As the fashion for wearing formal hats declined, especially in the 1960s, Borsalino downsized, but the company went from mass production to becoming a cultural icon with a fiercely loyal following. It has remained faithful to a production process and cultural values of the company handed down from generation to generation. The hats continue to be produced in Alessandria by combining industrial technology with true craftsmanship. The felt models, created from fur fibers, require more than 50 manual steps and seven weeks of work to create; the straw models, which are hand twisted, can take up to six months for a single hat.
The historic headquarters of the company hosts visitors that flock to the Borsalino Hat Museum, housing roughly 2,000 hats. So revered is the company that in 2016, independent film director Enrica Viola dedicated a documentary to the relationship between Borsalino and Alessandria called “Borsalino City,” which was shown internationally at film festivals.
The relationship between Borsalino and the art world goes back to the late 19th century, when the company entrusted the creation of its posters to the most important artists of the time.
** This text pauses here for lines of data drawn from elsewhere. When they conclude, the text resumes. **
Relaxed crystal structures

EuIrGe3 (I4mm), relaxed in r2SCAN:
{"group": "I4mm", "cell": {"a": 4.426, "c": 10.056}, "sites": [["Eu", "2a", 0, 0, 0], ["Ir", "2a", 0, 0, 0.346], ["Ge", "2a", 0, 0, 0.5831], ["Ge", "4b", 0, 0.5, 0.2415]]}

SrPdSnGe2 (I4mm), relaxed in r2SCAN:
{"group": "I4mm", "cell": {"a": 4.663, "c": 10.418}, "sites": [["Sr", "2a", 0, 0, 0], ["Pd", "2a", 0, 0, 0.3488], ["Sn", "2a", 0, 0, 0.603], ["Ge", "4b", 0, 0.5, 0.2553]]}

BaPdGaGe2 (I4mm), relaxed in r2SCAN:
{"group": "I4mm", "cell": {"a": 4.567, "c": 10.483}, "sites": [["Ba", "2a", 0, 0, 0], ["Pd", "2a", 0, 0, 0.3557], ["Ga", "2a", 0, 0, 0.6052], ["Ge", "4b", 0, 0.5, 0.2494]]}

SrAgGe3 (I4mm), relaxed in r2SCAN:
{"group": "I4mm", "cell": {"a": 4.594, "c": 10.413}, "sites": [["Sr", "2a", 0, 0, 0], ["Ag", "2a", 0, 0, 0.3687], ["Ge", "2a", 0, 0, 0.6162], ["Ge", "4b", 0, 0.5, 0.2448]]}

SrAuGaGe2 (I4mm), relaxed in r2SCAN:
{"group": "I4mm", "cell": {"a": 4.522, "c": 10.533}, "sites": [["Sr", "2a", 0, 0, 0], ["Au", "2a", 0, 0, 0.3757], ["Ga", "2a", 0, 0, 0.6165], ["Ge", "4b", 0, 0.5, 0.2481]]}
Relaxed point defects in N6Mg8Zn (C2/m)

Each is one defect in a periodic cell, named by the atoms that it adds and removes. Nearby atoms may have rearranged, and its site needn't be the most stable one. Unless it was free, the lattice is the bulk crystal's, which may come from another functional.

Zn in place of one N atom (Mg40N29Zn6, charge -2, atomic moments summing to 0.5 μB), loosely relaxed in r2SCAN:
75
Lattice="-5.1077 1.6318 -7.9581 1.5395 -6.5274 -7.92 -6.6473 -8.1592 -0.038" pbc="T T T"
Mg -5.862 -8.009 -15.58
Zn -4.26 -4.915 -14.89
Mg -8.848 -13.101 -13.657
Mg -8.951 -9.682 -13.687
Mg -4.445 -6.685 -13.19
Mg -4.423 -3.17 -13.182
Mg -6.882 -11.393 -12.903
Mg -6.94 -8.134 -12.82
N -9.086 -8.219 -12.083
N -9.183 -11.429 -12.035
N -2.517 -6.56 -12.016
N -6.152 -9.811 -11.783
N -6.035 -6.559 -11.815
Mg -8.323 -9.829 -10.978
Mg -1.721 -4.932 -11.004
Mg -8.781 -6.503 -10.88
Mg -10.713 -8.329 -10.695
Mg -4.217 -9.77 -10.579
Mg -4.157 -6.524 -10.58
Mg -4.178 -3.313 -10.576
Mg -6.394 -5.015 -10.265
Mg -6.4 -8.028 -10.176
Mg -6.376 -11.459 -10.142
N -4.512 -8.162 -9.387
N -4.545 -4.902 -9.376
N -4.427 -11.387 -9.326
N -4.361 -1.685 -9.332
N -1.005 -8.219 -9.151
N -1.073 -4.743 -9.153
N -7.559 -6.518 -9.133
N -7.425 -3.234 -9.054
N -7.398 -9.787 -9.023
Mg -2.707 -11.342 -8.155
Mg -2.907 -8.279 -8.215
Mg -9.665 -6.523 -8.239
Mg -2.939 -4.719 -8.208
Mg -2.675 -1.688 -8.122
Zn -5.385 -9.694 -8.018
Mg -1.156 -6.473 -8.05
Zn -5.415 -3.357 -8.016
Zn -4.964 -6.51 -7.88
Zn -4.974 -12.747 -7.844
Mg -7.47 -4.976 -7.772
Zn -4.923 -0.35 -7.813
Mg -7.393 -11.546 -7.668
Mg -7.452 -8.053 -7.733
N -2.953 -6.507 -6.993
N -9.331 -4.834 -6.851
N -2.668 -9.744 -6.78
N -9.291 -8.221 -6.809
N -2.657 -3.285 -6.741
N -5.793 -8.11 -6.526
N -5.843 -4.922 -6.525
N -5.748 -1.816 -6.509
N -5.803 -11.262 -6.439
Mg -3.834 -8.062 -5.743
Mg -3.869 -4.915 -5.717
Mg -3.838 -1.795 -5.714
Mg -5.996 -9.667 -5.268
Mg -6.07 -6.524 -5.321
Mg -6.074 -3.342 -5.267
Mg -1.529 -6.532 -5.122
Mg -1.618 -3.267 -4.955
Mg -8.405 -8.219 -4.912
N -4.044 -6.445 -4.168
N -4.151 -3.275 -4.067
N -7.686 -6.51 -3.918
N -1.008 -4.875 -3.823
N -0.957 -1.669 -3.822
Mg -3.192 -4.87 -3.087
Mg -3.311 -1.648 -3.066
Mg -5.662 -6.371 -2.76
Mg -7.583 -8.243 -2.159
Mg -1.233 -3.244 -2.174
N -5.537 -8.159 -2.017

Relaxed structures: CaMg2As2

One point defect at a time was put into CaMg2As2: Ca-on-Mg antisite; H interstitial. The perfect cell has 30 atoms. Its lattice was held, and the atoms relaxed.

A neutral Ca-on-Mg antisite in CaMg2As2 (P-3m1), 30-atom cell, relaxed in PBE (VASP):
{"group": "P31m", "cell": {"a": 7.582, "c": 14.292}, "sites": [["As", "1a", 0, 0, 0.3807], ["As", "1a", 0, 0, 0.8758], ["As", "2b", "1/3", "2/3", 0.3774], ["As", "2b", "1/3", "2/3", 0.8743], ["As", "3c", 0, 0.6505, 0.1221], ["As", "3c", 0, 0.6665, 0.625], ["Ca", "1a", 0, 0, 0.1807], ["Ca", "3c", 0, 0.3325, 0.5016], ["Ca", "3c", 0, 0.3355, 0.9975], ["Mg", "1a", 0, 0, 0.6829], ["Mg", "2b", "1/3", "2/3", 0.1832], ["Mg", "2b", "1/3", "2/3", 0.6832], ["Mg", "3c", 0, 0.6615, 0.3187], ["Mg", "3c", 0, 0.6668, 0.8162]]}

A neutral H interstitial in CaMg2As2 (P-3m1), 30-atom cell, spin-polarized, relaxed in PBE (VASP):
31
Lattice="0 7.5824 0 -6.5665 -3.7912 0 0 0 14.2917" pbc="T T T"
Ca -4.335 -0.004 0.098
Ca -0.072 -0.004 0.098
Ca -2.203 3.687 0.099
H -2.203 1.227 0.328
As -6.532 -1.274 1.864
As -4.442 2.517 1.864
As -2.203 6.223 1.864
Mg -2.203 1.225 2.57
Mg -4.392 5.016 2.701
Mg -0.015 5.016 2.701
Mg -4.387 2.485 4.585
Mg -0.02 2.485 4.585
Mg -2.203 6.286 4.584
As -2.203 1.225 5.404
As -4.392 5.016 5.441
As -0.015 5.016 5.441
Ca -4.394 -0.039 7.183
Ca -2.203 3.755 7.183
Ca -0.013 7.543 7.183
As -4.398 2.492 8.979
As -0.009 2.492 8.979
As -2.203 6.273 8.979
Mg -2.203 1.225 9.722
Mg -4.392 5.016 9.823
Mg -0.015 5.016 9.823
Mg -6.552 -1.286 11.729
Mg -4.421 2.505 11.729
Mg -2.203 6.247 11.729
As -2.203 1.225 12.5
As -4.392 5.016 12.582
As -0.015 5.016 12.582

Relaxed structures: CoNi3Ge2Si2

One point defect at a time was put into CoNi3Ge2Si2: Si vacancy (10-fold site); H interstitial. The perfect cell has 32 atoms. Its lattice was held, and the atoms relaxed.

A neutral Si vacancy (10-fold site) in CoNi3Ge2Si2 (Amm2), 32-atom cell, relaxed in r2SCAN:
{"group": "Imm2", "cell": {"a": 6.302, "b": 12.9, "c": 9.461}, "sites": [["Co", "2a", 0, 0, 0.9398], ["Co", "2b", 0, 0.5, 0.9208], ["Co", "4d", 0, 0.2357, 0.9194], ["Ge", "8e", 0.2389, 0.1148, 0.825], ["Ge", "8e", 0.2401, 0.3716, 0.8326], ["Ni", "2a", 0, 0, 0.4174], ["Ni", "2b", 0, 0.5, 0.4252], ["Ni", "4d", 0, 0.2493, 0.4199], ["Ni", "8e", 0.2236, 0.3654, 0.0793], ["Ni", "8e", 0.2297, 0.3718, 0.5817], ["Si", "2a", 0, 0, 0.1706], ["Si", "2b", 0, 0.5, 0.1618], ["Si", "2b", 0, 0.5, 0.6731], ["Si", "4d", 0, 0.2383, 0.6674], ["Si", "4d", 0, 0.2405, 0.1672]]}

A neutral Si vacancy (10-fold site) in CoNi3Ge2Si2 (Amm2), 32-atom cell, relaxed in PBEsol:
{"group": "Imm2", "cell": {"a": 6.269, "b": 12.837, "c": 9.484}, "sites": [["Co", "2a", 0, 0, 0.9406], ["Co", "2b", 0, 0.5, 0.9205], ["Co", "4d", 0, 0.237, 0.9204], ["Ge", "8e", 0.239, 0.1152, 0.8251], ["Ge", "8e", 0.2415, 0.3715, 0.8324], ["Ni", "2a", 0, 0, 0.4201], ["Ni", "2b", 0, 0.5, 0.4258], ["Ni", "4d", 0, 0.251, 0.4199], ["Ni", "8e", 0.2309, 0.3683, 0.0784], ["Ni", "8e", 0.2319, 0.3724, 0.5816], ["Si", "2a", 0, 0, 0.1716], ["Si", "2b", 0, 0.5, 0.1611], ["Si", "2b", 0, 0.5, 0.6729], ["Si", "4d", 0, 0.2401, 0.6672], ["Si", "4d", 0, 0.244, 0.1664]]}

A neutral H interstitial in CoNi3Ge2Si2 (Amm2), 32-atom cell, relaxed in r2SCAN:
{"group": "Imm2", "cell": {"a": 6.302, "b": 12.9, "c": 9.461}, "sites": [["Co", "4d", 0, 0.119, 0.9327], ["Co", "4d", 0, 0.3762, 0.9289], ["Ge", "4c", 0.246, 0.5, 0.333], ["Ge", "4c", 0.2465, 0.5, 0.8362], ["Ge", "8e", 0.241, 0.2491, 0.8396], ["H", "2a", 0, 0, 0.0218], ["Ni", "4c", 0.2348, 0.5, 0.587], ["Ni", "4c", 0.2427, 0, 0.5852], ["Ni", "4d", 0, 0.1263, 0.4285], ["Ni", "4d", 0, 0.3742, 0.4279], ["Ni", "8e", 0.2436, 0.2499, 0.5883], ["Si", "4d", 0, 0.124, 0.6764], ["Si", "4d", 0, 0.131, 0.1757], ["Si", "4d", 0, 0.3737, 0.6778], ["Si", "4d", 0, 0.3746, 0.1696]]}

A neutral H interstitial in CoNi3Ge2Si2 (Amm2), 32-atom cell, relaxed in PBEsol:
{"group": "Imm2", "cell": {"a": 6.269, "b": 12.837, "c": 9.484}, "sites": [["Co", "4d", 0, 0.1197, 0.9328], ["Co", "4d", 0, 0.3762, 0.9289], ["Ge", "4c", 0.2458, 0.5, 0.3335], ["Ge", "4c", 0.247, 0.5, 0.8366], ["Ge", "8e", 0.242, 0.2491, 0.8397], ["H", "2a", 0, 0, 0.0179], ["Ni", "4c", 0.2341, 0.5, 0.587], ["Ni", "4c", 0.2428, 0, 0.5852], ["Ni", "4d", 0, 0.1263, 0.4293], ["Ni", "4d", 0, 0.3739, 0.4289], ["Ni", "8e", 0.2445, 0.2497, 0.5881], ["Si", "4d", 0, 0.1241, 0.6763], ["Si", "4d", 0, 0.1297, 0.1753], ["Si", "4d", 0, 0.3732, 0.6778], ["Si", "4d", 0, 0.3746, 0.1695]]}

Relaxed surfaces of SrIn2Se4 (R-3m)

Miller indices refer to the conventional cell with roughly a = 4.2 Å, c = 40.6 Å. A slab's termination, or an adsorbate's site, needn't be the most stable one. Unless it was free, the lattice is the bulk crystal's, which may come from another functional.

A (0001) slab (2 In, 4 Se and 1 Sr atoms), relaxed in r2SCAN+rVV10:
7
Lattice="4.2467 0 0 -2.1233 3.6777 0 0 0 26.0476" pbc="T T F"
Se 0 0 7.688
In 2.123 1.226 8.805
Se 2.123 1.226 11.287
Sr 0 0 13.024
Se 0 2.452 14.761
In 0 2.452 17.242
Se 0 0 18.359
Relaxed structures: TaSnS4

Biaxial strain was applied to a sheet of TaSnS4 in its plane. Positive strain is tensile. Only the atoms relaxed in the strained cells.

A sheet of TaSnS4, relaxed in LDA (VASP):
6
Lattice="3.4733 0 0 0 6.3978 0 0 0 15.8967" pbc="T T F"
S 1.737 1.002 6.522
S 0 4.431 6.51
Ta 0 0 7.948
Sn 1.737 3.199 7.948
S 0 1.967 9.387
S 1.737 5.396 9.374

A sheet of TaSnS4, -1.2% biaxial strain in its plane, relaxed in PBE (GPAW):
6
Lattice="3.5225 0 0 0 6.4378 0 0 0 15.8967" pbc="T T F"
S 1.761 1.007 6.501
S 0 4.456 6.489
Ta 0 0 7.948
Sn 1.761 3.219 7.948
S 0 1.982 9.408
S 1.761 5.431 9.395

A sheet of TaSnS4, -1.2% biaxial strain in its plane, relaxed in LDA (VASP):
6
Lattice="3.4317 0 0 0 6.321 0 0 0 15.8967" pbc="T T F"
S 1.716 0.993 6.504
S 0 4.373 6.49
Ta 0 0 7.948
Sn 1.716 3.16 7.948
S 0 1.948 9.407
S 1.716 5.328 9.393

A sheet of TaSnS4, +1.2% biaxial strain in its plane, relaxed in PBE (GPAW):
6
Lattice="3.6081 0 0 0 6.5942 0 0 0 15.8967" pbc="T T F"
S 1.804 1.016 6.537
S 0 4.583 6.528
Ta 0 0 7.948
Sn 1.804 3.297 7.948
S 0 2.011 9.369
S 1.804 5.578 9.36

A sheet of TaSnS4, +1.2% biaxial strain in its plane, relaxed in LDA (VASP):
6
Lattice="3.515 0 0 0 6.4745 0 0 0 15.8967" pbc="T T F"
S 1.758 1.008 6.541
S 0 4.492 6.53
Ta 0 0 7.948
Sn 1.758 3.237 7.948
S 0 1.983 9.366
S 1.758 5.466 9.355

A sheet of TaSnS4, +2.4% biaxial strain in its plane, relaxed in PBE (GPAW):
6
Lattice="3.6508 0 0 0 6.6724 0 0 0 15.8967" pbc="T T F"
S 0 4.648 6.548
S 1.825 1.02 6.554
Ta 0 0 7.948
Sn 1.825 3.336 7.948
S 0 2.025 9.349
S 1.825 5.653 9.343

A sheet of TaSnS4, +2.4% biaxial strain in its plane, relaxed in LDA (VASP):
6
Lattice="3.5567 0 0 0 6.5513 0 0 0 15.8967" pbc="T T F"
S 1.778 1.014 6.56
S 0 4.554 6.551
Ta 0 0 7.948
Sn 1.778 3.276 7.948
S 0 1.998 9.345
S 1.778 5.538 9.336

Relaxed structures: P-4m2 InGaP2(100) [zincblende (110)] on F-43m GaP(110)

1 cell of InGaP2(100) on 1 of GaP(110), with [010] along [1-10]; the film is strained by −3.6% and −4.8% in the plane and +3.3% along its normal. The learned potential PET-MAD placed the film on the substrate, for up to three pairs of terminations. DFT then relaxed up to 6 Å on each side of the interface, with the rest of the substrate held and the rest of the film rigid, and the same atoms of each slab alone.

The strained slab of P-4m2 InGaP2(100) [zincblende (110)] alone (6 Ga, 6 In and 12 P atoms), relaxed in r2SCAN+rVV10:
24
Lattice="3.8427 0 0 0 5.4344 0 0 0 38.4" pbc="T T F"
P 3.841 1.246 7.607
Ga 1.919 2.291 8.368
In 3.841 5.425 9.838
P 1.92 3.862 10.073
P 3.841 1.331 12.005
Ga 1.92 2.643 12.097
P 1.92 3.841 14.113
In 3.841 5.395 14.114
P 3.841 1.373 16.173
Ga 1.919 2.665 16.17
P 1.92 3.841 18.229
In 3.841 5.395 18.23
P 3.841 1.373 20.288
Ga 1.919 2.665 20.286
P 1.92 3.841 22.344
In 3.841 5.395 22.346
P 3.841 1.373 24.404
Ga 1.919 2.665 24.401
In 0 5.379 26.433
P 1.922 3.82 26.469
P 0.003 1.356 28.507
Ga 1.924 2.666 28.565
In 3.838 5 30.205
P 1.919 3.593 30.769

The interface (16 Ga, 6 In and 22 P atoms), relaxed in r2SCAN+rVV10:
44
Lattice="3.8427 0 0 0 5.4344 0 0 0 56" pbc="T T F"
P 3.837 1.202 6.782
Ga 1.916 2.338 7.382
Ga 3.842 0.001 8.832
P 1.919 4.078 8.918
P 3.842 1.336 10.809
Ga 1.922 2.704 10.846
Ga 0 0 12.745
P 1.921 4.076 12.745
P 0 1.359 14.666
Ga 1.921 2.717 14.666
Ga 0 0 16.588
P 1.921 4.076 16.588
P 0 1.359 18.509
Ga 1.921 2.717 18.509
Ga 0.001 0.004 20.432
P 1.919 4.083 20.41
Ga 1.922 2.713 22.304
P 3.842 1.367 22.358
P 1.923 4.095 24.183
Ga 0.002 5.417 24.267
P 0.001 1.133 26.32
In 1.924 2.695 26.256
P 1.923 4.088 28.33
Ga 0.002 5.386 28.361
P 0.003 1.129 30.405
In 1.926 2.68 30.386
P 1.925 4.082 32.446
Ga 0.003 5.374 32.443
P 0.004 1.116 34.502
In 1.925 2.67 34.503
P 1.925 4.082 36.561
Ga 0.003 5.374 36.559
P 0.004 1.116 38.617
In 1.925 2.67 38.619
P 1.925 4.082 40.677
Ga 0.003 5.374 40.674
P 0.004 1.116 42.733
In 1.925 2.67 42.734
Ga 0.005 5.348 44.745
P 1.927 4.043 44.828
P 0.007 1.131 46.766
In 1.93 2.689 46.986
Ga 0 5.012 48.48
P 1.923 3.956 49.218

The strained slab of P-4m2 InGaP2(100) [zincblende (110)] alone (6 Ga, 6 In and 12 P atoms), relaxed in r2SCAN+rVV10:
24
Lattice="3.8427 0 0 0 5.4344 0 0 0 38.4" pbc="T T F"
P 0.002 0.869 7.619
In 1.923 2.285 8.173
Ga 0.003 5.394 9.816
P 1.925 4.073 9.882
P 0.004 1.095 11.923
In 1.925 2.658 11.955
P 1.925 4.082 13.998
Ga 0.003 5.374 13.995
P 0.004 1.116 16.054
In 1.925 2.67 16.055
P 1.925 4.082 18.113
Ga 0.003 5.374 18.111
P 0.004 1.116 20.17
In 1.925 2.67 20.171
P 1.925 4.082 22.229
Ga 0.003 5.374 22.226
P 0.004 1.116 24.285
In 1.925 2.67 24.287
Ga 0.005 5.348 26.297
P 1.927 4.043 26.381
P 0.007 1.131 28.318
In 1.93 2.689 28.538
Ga 0 5.012 30.032
P 1.923 3.956 30.77

Relaxed structures: Si3GeC2O4

Sheets with different numbers of (010) layers were taken from layered Si3GeC2O4, stacked as in the bulk. Indices refer to the conventional cell of the ordered crystal (C2). On the tetragonal axes of the simpler crystal in which Si and Ge aren't told apart, (010) is of the type {001}. Each sheet stands free in vacuum, and its atoms and in-plane lattice relaxed.

Si3GeC2O4 (C2), relaxed in r2SCAN+D3(BJ) (VASP):
{"group": "C2", "cell": {"a": 4.216, "b": 12.129, "c": 4.216, "beta": 90.23}, "sites": [["C", "4c", 0.2427, 0.7464, 0.2419], ["Ge", "2b", 0, 0.3394, 0.5], ["O", "4c", 0.2345, 0.9127, 0.7653], ["O", "4c", 0.2482, 0.0937, 0.2536], ["Si", "2a", 0, 0.1571, 0], ["Si", "2a", 0, 0.8399, 0], ["Si", "2b", 0, 0.6582, 0.5]]}

A sheet of Si3GeC2O4 (C2), 1 layer, relaxed in r2SCAN+D3(BJ) (VASP):
10
Lattice="4.2034 -0.0059 0 -0.0212 4.2033 0 0 0 16.9156" pbc="T T F"
O 2.026 2.163 6.518
O 0.044 4.139 6.518
Ge 3.147 1.046 7.401
Si 1.035 3.151 7.396
C 0.021 2.134 8.542
C 2.048 4.168 8.542
Si 1.046 1.049 9.615
Si 3.137 3.148 9.615
O 4.192 0.006 10.414
O 2.103 2.087 10.414

A sheet of Si3GeC2O4 (C2), 1 layer, relaxed in PBE+D3(BJ) (VASP):
10
Lattice="4.2218 -0.0047 0 -0.02 4.2218 0 0 0 16.9156" pbc="T T F"
O 2.034 2.175 6.492
O 0.047 4.155 6.492
Ge 3.161 1.052 7.395
Si 1.04 3.165 7.392
C 0.023 2.144 8.544
C 2.058 4.186 8.544
Si 1.05 1.054 9.621
Si 3.151 3.163 9.621
O 4.21 0.007 10.436
O 2.113 2.097 10.436

A sheet of Si3GeC2O4 (C2), 2 layers, relaxed in r2SCAN+D3(BJ) (VASP):
20
Lattice="4.2077 -0.006 0 -0.0213 4.2076 0 0 0 23.1074" pbc="T T F"
O 2.027 2.164 6.55
O 0.045 4.144 6.55
Ge 3.15 1.047 7.432
Si 1.036 3.154 7.427
C 0.02 2.137 8.572
C 2.052 4.171 8.572
Si 1.047 1.05 9.637
Si 3.14 3.151 9.649
O 4.2 0.009 10.438
O 2.101 2.086 10.438
O 4.133 2.163 12.686
O 2.147 4.139 12.686
Ge 1.047 1.05 13.563
Si 3.14 3.151 13.562
C 2.125 2.132 14.704
C 4.155 4.17 14.704
Si 3.15 1.047 15.776
Si 1.036 3.154 15.776
O 2.093 0.008 16.574
O 0.001 2.093 16.574

A sheet of Si3GeC2O4 (C2), 2 layers, relaxed in PBE+D3(BJ) (VASP):
20
Lattice="4.2253 -0.0047 0 -0.0201 4.2252 0 0 0 23.1074" pbc="T T F"
O 2.035 2.176 6.461
O 0.048 4.16 6.461
Ge 3.164 1.053 7.363
Si 1.041 3.168 7.36
C 0.022 2.147 8.511
C 2.061 4.188 8.511
Si 1.051 1.055 9.581
Si 3.154 3.165 9.591
O 4.217 0.01 10.395
O 2.111 2.096 10.395
O 4.149 2.175 12.725
O 2.159 4.156 12.725
Ge 1.051 1.055 13.62
Si 3.154 3.165 13.621
C 2.135 2.143 14.769
C 4.173 4.188 14.769
Si 3.164 1.053 15.845
Si 1.041 3.168 15.845
O 2.101 0.009 16.659
O 0.001 2.101 16.659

Today the antique advertising posters are collectors’ items that are sold through the most important auction houses in the world.
Borsalino has a long-running and special bond with the film industry. One picture that stands out in the minds of moviegoers is the final unforgettable scene with Humphrey Bogart and Ingrid Bergman in Casablanca. Marcello Mastroianni in 8 ½ and Jean Paul Belmondo in Breathless both wore a Borsalino, while actor Toni Servillo wore one in the film The Great Beauty, which won Best Foreign Language Film at the 86th Academy Awards. Yet, when all of the countless stars who have worn the hat have been tallied, no one wore it better than Old Blue Eyes himself, Frank Sinatra. Now popular with both men and women, the Borsalino has a legacy that not only continues to endure, but has grown to mythic proportions over time.